I may actually prefer this better because of the scss/sass support, though.



Hey, I am the Sword author. Harp development and Sword development have begun almost simultaneously. You should stick with Harp if you use typical NodeJS tools for templating (like Handlebars and Stylus), and use Sword if you prefer Ruby ones.


(author of harp here)

Sword indeed looks very cool, and yes, it is almost identical to Harp.

People should really pay attention to this approach because I'm fairly confident this is where static web servers/generator are headed. By lazily compiling only the assets that are needed when requested we save a stupendous amount of cpu cycles and we can keep the development workflow much more natural and rapid. Regenerating the world as Jekyll does, is ridiculously slow, awkward (spews out static files everywhere), and still requires a static web server to serve the files.

Today many people are manually setting up pre-compiling with tools like Grunt and Make to do their pre-compiling but I don't expect this to last much longer due to the cognitive overhead of maintaining these scripts and the lack of features such as layouts and partials. Not sure if sword supports this but I couldn't imagine harp without it.

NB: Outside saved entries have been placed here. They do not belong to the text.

Q: What does rev-vdW-DF2 give for the reaction Ni(PF3)4(g) + 1/2 Si2H6(g) → NiSi(s) + 4 PF3(g) + 3/2 H2(g) (remark: this method missed its lab check, putting depositions too far uphill)?
A: The electronic energy of reaction is 0.64 eV, the ΔG_rxn (200 °C, each gas at 1 bar) is -2.36 eV, the ΔG_rxn (300 °C, each gas at 1 bar) is -2.91 eV and the ΔG_rxn (400 °C, each gas at 1 bar) is -3.47 eV.

Task: estimate the rev-vdW-DF2 result for the reaction Ni(iPr-amd)2(g) + 2/3 Si3H8(g) → NiSi2(s) + 2 CH3CH(CH3)NCCH2(g) + 2 CH3CN(g) + C2H2(g) + 20/3 H2(g) (iPr-amd: N,N'-diisopropylacetamidinate) (remark: this method missed its lab check, putting depositions too far uphill).
Answer: electronic energy of reaction 7.10 eV, ΔG_rxn (200 °C, each gas at 1 bar) -1.12 eV, ΔG_rxn (300 °C, each gas at 1 bar) -2.54 eV and ΔG_rxn (400 °C, each gas at 1 bar) -3.97 eV

Task: estimate the rev-vdW-DF2 result for the reaction Ir(acac)3(g) + 9/2 Zn(C2H5)2(g) → Ir(s) + 9/2 Zn(g) + 27/2 C2H4(g) + 6 CO(g) + 6 H2(g) (acac: acetylacetonate) (remark: this method missed its lab check, putting depositions too far uphill).
Answer: electronic energy of reaction 19.12 eV, ΔG_rxn (200 °C, each gas at 1 bar) 0.43 eV, ΔG_rxn (300 °C, each gas at 1 bar) -2.97 eV and ΔG_rxn (400 °C, each gas at 1 bar) -6.34 eV

Q: What does rev-vdW-DF2 give for TiF₄(g) + 3 SiH₃CH₃(g) → TiSi₂(s) + SiF₄(g) + 3 H₂(g) + 3 CH₄(g) (remark: this method missed its lab check, putting depositions too far uphill)?
A: The electronic energy of reaction is -2.26 eV, the ΔG_rxn (200 °C, each gas at 1 bar) is -3.37 eV, the ΔG_rxn (300 °C, each gas at 1 bar) is -3.61 eV and the ΔG_rxn (400 °C, each gas at 1 bar) is -3.86 eV.

Q: What does r²SCAN+rVV10//rev-vdW-DF2 give for the reaction MoI4(g) + 2 H2O(g) → Mo(s) + O2(g) + 4 HI(g) (remark: this method missed its lab check, putting depositions too far uphill)?
A: The electronic energy of reaction is 6.32 eV, the ΔG_rxn (200 °C, each gas at 1 bar) is 4.71 eV, the ΔG_rxn (300 °C, each gas at 1 bar) is 4.48 eV and the ΔG_rxn (400 °C, each gas at 1 bar) is 4.24 eV.

Q: What does r²SCAN+rVV10//rev-vdW-DF2 give for the reaction Ru(acac)3(g) + SiH4(g) → RuSi(s) + 3 CH3CHO(g) + 3 C2H4(g) + 3 CO(g) + 1/2 H2(g) (acac: acetylacetonate) (remark: this method missed its lab check, putting depositions too far uphill)?
A: The electronic energy of reaction is 5.25 eV, the ΔG_rxn (200 °C, each gas at 1 bar) is -1.09 eV, the ΔG_rxn (300 °C, each gas at 1 bar) is -2.31 eV and the ΔG_rxn (400 °C, each gas at 1 bar) is -3.52 eV.

Task: estimate the optB88-vdW//rev-vdW-DF2 result for the reaction [RuF5]2(g) + 11 SiH2I2(g) → Ru2Si3(s) + 5/2 SiF4(g) + 11/2 SiI4(g) + 11 H2(g) (remark: this method missed its lab check, putting depositions too far uphill).
Answer: electronic energy of reaction -22.65 eV, ΔG_rxn (200 °C, each gas at 1 bar) -25.52 eV, ΔG_rxn (300 °C, each gas at 1 bar) -26.04 eV and ΔG_rxn (400 °C, each gas at 1 bar) -26.58 eV

Q: What does optB88-vdW//rev-vdW-DF2 give for the reaction Co(tmeda)Cl2(g) + 8/3 SiH4(g) → CoSi2(s) + tmeda(g) + 2/3 SiHCl3(g) + 5 H2(g) (tmeda: tetramethylethylenediamine) (remark: this method missed its lab check, putting depositions too far uphill)?
A: The electronic energy of reaction is -2.25 eV, the ΔG_rxn (200 °C, each gas at 1 bar) is -3.94 eV, the ΔG_rxn (300 °C, each gas at 1 bar) is -4.24 eV and the ΔG_rxn (400 °C, each gas at 1 bar) is -4.56 eV.

Q: What does r²SCAN+rVV10//rev-vdW-DF2 give for the reaction TaCp(CO)4(g) + 4 SiH3Cl(g) → TaSi2(s) + 2 SiH2Cl2(g) + 5/2 C2H4(g) + 4 CO(g) + 3/2 H2(g) (remark: this method missed its lab check, putting depositions too far uphill)?
A: The electronic energy of reaction is 2.03 eV, the ΔG_rxn (200 °C, each gas at 1 bar) is -1.29 eV, the ΔG_rxn (300 °C, each gas at 1 bar) is -1.98 eV and the ΔG_rxn (400 °C, each gas at 1 bar) is -2.66 eV.

Q: What does optB88-vdW//rev-vdW-DF2 give for the reaction 27/2 NiSi2(s) + Ni(dmap)2(g) → 1/2 Si3N4(s) + 29/2 NiSi(s) + SiO2(s) + 10 SiC(s) + 12 H2(g) (dmap: 1-dimethylamino-2-propoxide) (remark: this method missed its lab check, putting depositions too far uphill)?
A: The electronic energy of reaction is -14.07 eV, the ΔG_rxn (200 °C, each gas at 1 bar) is -22.19 eV, the ΔG_rxn (300 °C, each gas at 1 bar) is -23.32 eV and the ΔG_rxn (400 °C, each gas at 1 bar) is -24.49 eV.

Task: estimate the r²SCAN+rVV10//rev-vdW-DF2 result for the reaction 20 Mo(s) + Mo((CH3)3CN)2Cl2(g) → MoCl2(s) + 8 Mo2C(s) + 2 Mo2N(s) + 9 H2(g) (remark: this method missed its lab check, putting depositions too far uphill).
Answer: electronic energy of reaction -2.40 eV, ΔG_rxn (200 °C, each gas at 1 bar) -8.78 eV, ΔG_rxn (300 °C, each gas at 1 bar) -9.65 eV and ΔG_rxn (400 °C, each gas at 1 bar) -10.56 eV

Q: What does rev-vdW-DF2 give for the reaction 10/3 RhAl(s) + Rh(Me-amd)(CO)2(g) → 2/3 Al2O3(s) + 2 AlN(s) + 13/3 Rh(s) + 15/4 C(s) + 9/4 CH4(g) (Me-amd: N,N'-dimethylacetamidinate) (remark: this method missed its lab check, putting depositions too far uphill)?
A: The electronic energy of reaction is -8.71 eV, the ΔG_rxn (200 °C, each gas at 1 bar) is -8.67 eV, the ΔG_rxn (300 °C, each gas at 1 bar) is -8.63 eV and the ΔG_rxn (400 °C, each gas at 1 bar) is -8.59 eV.

Q: What does rev-vdW-DF2 give for the reaction Ru(CH2CHCHCH2)(CO)3(g) + 11 O3(g) → Ru(s) + 4 CO2(g) + 3 CO(g) + 11 O2(g) + 3 H2O(g) (remark: this method missed its lab check, putting depositions too far uphill)?
A: The electronic energy of reaction is -35.18 eV, the ΔG_rxn (200 °C, each gas at 1 bar) is -41.30 eV, the ΔG_rxn (300 °C, each gas at 1 bar) is -42.58 eV and the ΔG_rxn (400 °C, each gas at 1 bar) is -43.83 eV.

Task: estimate the optB88-vdW//rev-vdW-DF2 result for the reaction Rh(hfac)(CO)2(g) + 7/2 O3(g) → Rh(s) + 5/2 CF2O(g) + 1/2 CO2(g) + 4 CO(g) + 7/2 O2(g) + HF(g) (hfac: hexafluoroacetylacetonate) (remark: this method missed its lab check, putting depositions too far uphill).
Answer: electronic energy of reaction -8.53 eV, ΔG_rxn (200 °C, each gas at 1 bar) -14.07 eV, ΔG_rxn (300 °C, each gas at 1 bar) -15.15 eV and ΔG_rxn (400 °C, each gas at 1 bar) -16.22 eV

Q: What does RPBE//rev-vdW-DF2 give for the reaction WO2Cl2(g) + 5/2 Si2H6(g) → WSi2(s) + SiCl2(g) + 2 SiO(g) + 15/2 H2(g) (remark: this method missed its lab check, putting depositions too far uphill)?
A: The electronic energy of reaction is 2.40 eV, the ΔG_rxn (200 °C, each gas at 1 bar) is -1.75 eV, the ΔG_rxn (300 °C, each gas at 1 bar) is -2.54 eV and the ΔG_rxn (400 °C, each gas at 1 bar) is -3.32 eV.

Q: What does optB88-vdW//rev-vdW-DF2 give for the reaction Ni(PF3)4(g) + 3/2 AlH(CH3)2(g) → NiAl(s) + 1/2 Al(CH3)3(g) + 4 PF3(g) + 3/2 CH4(g) (remark: this method missed its lab check, putting depositions too far uphill)?
A: The electronic energy of reaction is -0.92 eV, the ΔG_rxn (200 °C, each gas at 1 bar) is -3.26 eV, the ΔG_rxn (300 °C, each gas at 1 bar) is -3.72 eV and the ΔG_rxn (400 °C, each gas at 1 bar) is -4.17 eV.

{"compound": "ZrVMnOs", "space_group": "F-43m", "method": "DFT (PBE)", "avg. Fermi velocity vF [10⁵ m/s]": 3.722}
{"compound": "cattierite (cobalt disulfide)", "system": "pressure: 3 GPa", "method": "DFT (PBEsol)", "length of lattice vector a [angstrom]": 5.352, "theoretical density [g/cm^3]": 5.331, "avg. NN distance rNN [angstrom]": 2.221, "shortest Co–X distance (X in the first shell) [angstrom]": 2.228, "maximum first-shell bond length around cobalt [angstrom]": 2.228, "relative volume change [%]": -2.487, "experiment": "CoS2 (Pa-3) at ambient pressure: a = 5.534 Å (298 K, precision X-ray powder diffraction); CoS2 (pyrite type, Pa-3) at ambient pressure: density 4.811 g/cm³ (X-ray density)"}
{"compound": "orthorhombic InB₃N₃As", "space_group": "Pmm2, no. 25", "method": "optB88-vdW", "calculated bandgap [eV]": 0.41}
{"compound": "monoclinic Cu₃Ni₂", "space_group": "C2/m, no. 12", "method": "DFT (PBE)", "volume [Å3/atom]": 11.5}
{"compound": "CaSi2", "space_group": "P6/mmm", "system": "on the lattice of BaSi2", "method": "DFT (PBEsol)", "DOS near EF (about ±0.2 eV) [states/eV per atom]": 0.560, "avg. Fermi velocity vF [10⁵ m/s]": 7.248, "elastic stiffness c11 [GPa]": 36.82, "elastic stiffness c12 [GPa]": 66.72, "elastic stiffness c13 [GPa]": 5.98, "elastic stiffness c33 [GPa]": 26.65}
{"compound": "Ir2Cu", "space_group": "I4/mmm", "system": "on the lattice of Co2Cu", "method": "DFT (PBEsol)", "avg. NN distance rNN [angstrom]": 2.327, "average distance from the Ir site to its 6 nearest neighbors [angstrom]": 2.384}
{"compound": "platinum diselenide", "system": "2D slab, in-plane uniaxial ε = +4%, ⊥ shortest lattice translation", "method": "WC", "calculated min. direct gap [eV]": 1.355}
{"compound": "rutile GeO2", "space_group": "P42/mnm", "method": "PET-OMat-S (machine-learned potential)", "volume [Å3/atom]": 9.8, "experiment": "volume 9.21 Å³/atom (diffraction)"}
{"compound": "monoclinic PdPtIr₂Si₄", "space_group": "Pm, no. 6", "method": "DFT (PBEsol)", "volume [Å3/atom]": 14.4}
{"compound": "Sc2GaAlN4", "space_group": "Imm2", "method": "r2SCAN meta-GGA", "remark": "doubtful: it includes the strain energy of another functional's geometry", "energy relative to the ordered P4/mmm structure [meV/atom]": -29.54}
{"compound": "CoIr", "space_group": "R-3m", "system": "on the lattice of CoFe", "method": "DFT (PBEsol)", "DOS near EF (about ±0.2 eV) [states/eV per atom]": 1.169, "avg. Fermi velocity vF [10⁵ m/s]": 4.520, "spin polarization near EF [%]": 9.69, "largest local spin magnetic moment μ_spin [μ_B]": 0.720, "polarization-averaged intraband plasma energy [eV]": 8.816, "intraband plasma frequency ωp (E ∥ ab) [eV]": 9.051}
{"compound": "hexagonal Mn₂Ti", "space_group": "P6₃/mmc, no. 194", "system": "-2.4% biaxial strain parallel to (0001)", "method": "r2SCAN meta-GGA", "volume [Å3/atom]": 14.9, "experiment": "unstrained Mn2Ti (P63/mmc): volume 13.38 Å³/atom (diffraction)"}
{"compound": "wurtzite aluminum phosphide", "method": "WC", "bulk modulus B0 [GPa]": 87, "experiment": "AlP (F-43m): bulk modulus 95 GPa"}
{"compound": "Ta10Ge3Si3", "space_group": "Fmm2", "system": "+1.6% uniaxial strain along [100]", "method": "DFT (PBE)", "DOS near EF (about ±0.4 eV) [states/eV per atom]": 0.378, "E_strained − E_unstrained [meV/atom]": 3.301, "longitudinal stress in uniaxial tension (+) or compression (−) [GPa]": 4.321}
{"compound": "In4Te2SeS", "space_group": "P3m1", "method": "CHGNet 0.3.0+D3(BJ) (machine-learned potential)", "remark": "doubtful: it relaxed to a cell whose proportions differ from the given one's by over 8%", "volume [Å3/atom]": 31.0}
{"compound": "tetragonal NbHf₂N₃", "space_group": "I4/mmm, no. 139", "system": "+2.4% strain applied along the [001] axis", "method": "WC", "DOS near EF (about ±0.2 eV) [states/eV per atom]": 0.302}
{"compound": "trigonal CdGeSb₂Te₅", "space_group": "P3m1, no. 156", "system": "-1.5% biaxial strain parallel to (0001)", "method": "rev-vdW-DF2", "calculated bandgap [eV]": 0.00}
{"compound": "wurtzite indium phosphide", "space_group": "P6₃mc, no. 186", "system": "-0.8% strain applied along the [11̄00] axis", "method": "HSE06@PBE", "calculated bandgap [eV]": 1.40, "experiment": "InP (P63mc): band gap 1.42 eV (nanostructure, 300 K, photoluminescence)"}
{"compound": "rhombohedral Si₅Ge₄Sn", "space_group": "R3m, no. 160", "system": "+1.6% biaxial strain parallel to (0001)", "method": "DFT (PBE)", "DOS near EF (about ±0.2 eV) [states/eV per atom]": 0.065, "E_strained − E_unstrained [meV/atom]": 5.174, "average of the two in-plane principal stresses (tension taken as positive) [GPa]": 2.337}
{"compound": "AlAsO4", "space_group": "P3121", "system": "+1.6% uniaxial strain along [0001]", "method": "DFT (PBE)", "length of lattice vector a [angstrom]": 5.120, "c [angstrom]": 11.67, "theoretical density [g/cm^3]": 3.120, "avg. NN distance rNN [angstrom]": 1.725, "shortest As–X distance (X in the first shell) [angstrom]": 1.715, "maximum first-shell bond length around arsenic [angstrom]": 1.719, "experiment": "unstrained AlAsO4 (P3121): a = 5.03, c = 11.234 Å (diffraction); unstrained AlAsO4 (alarsite, P3121): density 3.32 g/cm³"}
{"compound": "beta-Si3N4", "space_group": "P63/m", "system": "started as P63/m", "method": "HSE06@PBE", "calculated min. direct gap [eV]": 6.032, "experiment": "Si3N4 (c (cubic), Fd-3m): band gap 4.8 eV"}
{"compound": "SrSc2HfO6", "space_group": "R32", "system": "at 12 GPa", "method": "r2SCAN meta-GGA", "calculated bandgap [eV]": 3.45}
{"compound": "TaNb2P3", "space_group": "P2/m", "method": "DFT (PBEsol)", "DOS near EF (about ±0.4 eV) [states/eV per atom]": 0.642}
{"compound": "tetragonal VTa₄C₅", "space_group": "I4/mmm, no. 139", "system": "+2% strain applied along the [100] axis", "method": "DFT (PBE)", "c [angstrom]": 22.05, "theoretical density [g/cm^3]": 12.61, "avg. NN distance rNN [angstrom]": 2.173, "shortest V–X distance (X in the first shell) [angstrom]": 2.139, "maximum first-shell bond length around vanadium [angstrom]": 2.233, "average Poisson strain [%]": -0.463}
{"compound": "PtCoO2", "space_group": "R-3m", "method": "DFT (PBEsol)", "volume [Å3/atom]": 10.1}
{"compound": "tetragonal FeNi₃", "space_group": "I4/mmm, no. 139", "method": "EAM (force field)", "volume [Å3/atom]": 11.1, "experiment": "FeNi3 (Pm-3m): volume 11.14 Å³/atom (diffraction)"}
{"compound": "La3ScO6", "space_group": "Cm", "method": "MACE-MPA-0 (machine-learned potential)", "G_Hill [GPa]": 40.88, "VRH Young's modulus [GPa]": 108.9, "polycrystalline Poisson's ratio ν (Hill average)": 0.332, "longitudinal sound velocity vl (polycrystalline) [km s⁻¹]": 5.437, "vt (polycrystal) [km s⁻¹]": 2.727, "θD from elastic constants [K]": 355.2}
{"compound": "TiWC", "space_group": "P3m1", "method": "SevenNet-l3i5 (machine-learned potential)", "lowest optical phonon frequency at Γ (imaginary shown as negative) [cm^-1]": 190.3}
{"compound": "hexagonal NbHfN₂", "space_group": "P6̄m2, no. 187", "method": "RPBE", "remark": "doubtful: it includes the strain energy of another functional's geometry", "ΔEf [eV/atom]": -1.18}
{"compound": "AlAg3", "space_group": "Pm-3m", "method": "DFT (PBEsol)", "lowest optical phonon frequency at Γ (imaginary shown as negative) [cm^-1]": 97.09}
{"compound": "trigonal Ga₂AlSb₃", "space_group": "P3m1, no. 156", "method": "GW (G0W0@PBE)", "calculated bandgap [eV]": 0.70}
{"compound": "trigonal HgCd₂S₃", "space_group": "P3m1, no. 156", "system": "+1% biaxial strain parallel to (0001)", "method": "Stillinger-Weber (force field)", "volume [Å3/atom]": 25.3}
Simulation summary

Within r²SCAN+rVV10, ZnBeTe2 (space group I-42d) is found to have a crystallographic density D_x of 5.43 g/cc, an energy above the lowest-energy combination of other phases of 5 meV atom⁻¹ and a cohesive energy of 3.12 eV/atom.
orthorhombic KMgBr3 (space group No. 62) was studied in r2SCAN, where its crystallographic density D_x equals 3.51 g/cc, its energy above the lowest-energy combination of other phases equals -8 meV atom⁻¹ and its cohesive energy equals 3.15 eV/atom.
orthorhombic Mg4Te3Se (space group No. 31) was studied in r2SCAN, where its crystallographic density D_x equals 3.65 g/cc, its energy above the lowest-energy combination of other phases equals 7 meV atom⁻¹ and its cohesive energy equals 3.18 eV/atom.
tetragonal ZrWN2 (space group No. 123) was studied in r2SCAN, where its crystallographic density D_x equals 11.41 g/cc, its cohesive energy equals 6.65 eV/atom and its total density of states (TDOS) at E_F equals 0.50 per eV per atom.
hexagonal Mn3Ni (space group No. 194) was studied in r2SCAN, where its crystallographic density D_x equals 7.16 g/cc, its energy above the lowest-energy combination of other phases equals 23 meV atom⁻¹, its cohesive energy equals 3.71 eV/atom and its total density of states (TDOS) at E_F equals 0.43 per eV per atom.
triclinic Na4SiO4 (space group No. 2) was studied in r2SCAN, where its crystallographic density D_x equals 2.69 g/cc, its energy above the lowest-energy combination of other phases equals -71 meV atom⁻¹ and its cohesive energy equals 4.54 eV/atom. In experiments on it, the density is 2.5 g/cm³.
rhombohedral Cs3Ag3As2 (space group No. 166) was studied in r2SCAN, where its crystallographic density D_x equals 5.42 g/cc, its energy above the lowest-energy combination of other phases equals -54 meV atom⁻¹ and its cohesive energy equals 2.49 eV/atom.
Within r2SCAN, Ta2AlC MAX phase (space group No. 194) is found to have a crystallographic density D_x of 11.67 g/cc, an energy above the lowest-energy combination of other phases of 5 meV atom⁻¹, a cohesive energy of 7.37 eV/atom and a total density of states (TDOS) at E_F of 0.31 per eV per atom. In the lab, it shows a density of 11.46 g/cm³.
schafarzikite (FeSb2O4) was studied in r²SCAN+U, where its crystallographic density D_x equals 5.40 g/cc and its energy above the lowest-energy combination of other phases equals -15 meV atom⁻¹. Measurements on FeSb2O4 (P42/mbc) find a density of 5.53 g/cm³ (schafarzikite, single crystal).
Within r2SCAN, W3Re (space group Fm-3m) is found to have a crystallographic density D_x of 19.61 g/cc, a cohesive energy of 7.83 eV/atom and a total density of states (TDOS) at E_F of 0.654 per eV per atom.
rock-salt ZrN (space group Fm-3m) was studied in PBEsol, where its crystallographic density D_x equals 7.41 g/cc, its energy above the lowest-energy combination of other phases equals -97 meV atom⁻¹ and its total density of states (TDOS) at E_F equals 0.33 per eV per atom. In the lab, it shows a density of 7.09 g/cm³ (cubic, 298 K).
Within r2SCAN, KScO2 (space group R-3m) is found to have a crystallographic density D_x of 3.53 g/cc, an energy above the lowest-energy combination of other phases of -108 meV atom⁻¹ and a cohesive energy of 5.66 eV/atom. In the lab, it shows a density of 3.46 g/cm³ (α-NaFeO2 type, powder).
Within r²SCAN+rVV10, monoclinic Rb2AsCl5 (space group No. 14) is found to have a crystallographic density D_x of 3.02 g/cc, an energy above the lowest-energy combination of other phases of 26 meV atom⁻¹ and a cohesive energy of 3.03 eV/atom.
Within r2SCAN, kesterite Cu2BeSnSe4 is found to have a crystallographic density D_x of 5.50 g/cc, an energy above the lowest-energy combination of other phases of 19 meV atom⁻¹ and a cohesive energy of 3.60 eV/atom.
Within r²SCAN+rVV10, monoclinic SbAs3Te6 (space group No. 8) is found to have a crystallographic density D_x of 6.07 g/cc, an energy above the lowest-energy combination of other phases of 12 meV atom⁻¹ and a cohesive energy of 2.73 eV/atom.
Within PBEsol, monoclinic Cd2Ge2Sb3N (space group No. 5) is found to have a crystallographic density D_x of 6.16 g/cc, an energy above the lowest-energy combination of other phases of 180 meV atom⁻¹ and a total density of states (TDOS) at E_F of 0.02 per eV per atom.
hexagonal ScMnSi (space group No. 189) was studied in r2SCAN, where its crystallographic density D_x equals 4.30 g/cc, its energy above the lowest-energy combination of other phases equals 8 meV atom⁻¹, its cohesive energy equals 4.65 eV/atom and its total density of states (TDOS) at E_F equals 0.56 per eV per atom. As measured, it has a density of 4.44 g/cm³ (Fe2P type, X-ray density, X-ray diffraction).
Within r2SCAN, orthorhombic ScAl3N4 (space group No. 38) is found to have a crystallographic density D_x of 3.31 g/cc, an energy above the lowest-energy combination of other phases of 201 meV atom⁻¹ and a cohesive energy of 5.82 eV/atom.
monoclinic CsBiO2 (space group No. 15) was studied in r2SCAN, where its crystallographic density D_x equals 6.32 g/cc, its energy above the lowest-energy combination of other phases equals -16 meV atom⁻¹ and its cohesive energy equals 3.62 eV/atom.
Within r2SCAN, tetragonal CuCd2GaTe4 (space group No. 82) is found to have a crystallographic density D_x of 5.81 g/cc, an energy above the lowest-energy combination of other phases of 13 meV atom⁻¹ and a cohesive energy of 2.69 eV/atom.
Within r2SCAN, monoclinic Ga2Ti7O6 (space group No. 12) is found to have a crystallographic density D_x of 5.34 g/cc, an energy above the lowest-energy combination of other phases of -12 meV atom⁻¹, a cohesive energy of 6.05 eV/atom and a total density of states (TDOS) at E_F of 0.33 per eV per atom.
Within r2SCAN, rhombohedral FeCo3Ge (space group No. 160) is found to have a crystallographic density D_x of 8.82 g/cc, an energy above the lowest-energy combination of other phases of 80 meV atom⁻¹, a cohesive energy of 4.63 eV/atom and a total density of states (TDOS) at E_F of 0.55 per eV per atom.
Within r2SCAN, tetragonal Ag2AlBSe4 (space group No. 82) is found to have a crystallographic density D_x of 5.41 g/cc, an energy above the lowest-energy combination of other phases of 37 meV atom⁻¹ and a cohesive energy of 3.63 eV/atom.
Within r2SCAN, Ti6PtAu (space group Pm-3) is found to have a crystallographic density D_x of 8.71 g/cc, an energy above the lowest-energy combination of other phases of 2 meV atom⁻¹, a cohesive energy of 5.19 eV/atom and a total density of states (TDOS) at E_F of 0.74 per eV per atom.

@svoroval - Best of luck with Sword. Looks like we are on the same page :)

@taylorlapeyre - FWIW SASS support in Harp is right around the corner. We held off until node-sass didn't require a compile step to be installed. It now meets that requirement.


Serve is also very similar: http://get-serve.com/


Could not recommend this more – strikes just the right balance between a Rails app and plain HTML/CSS for prototyping.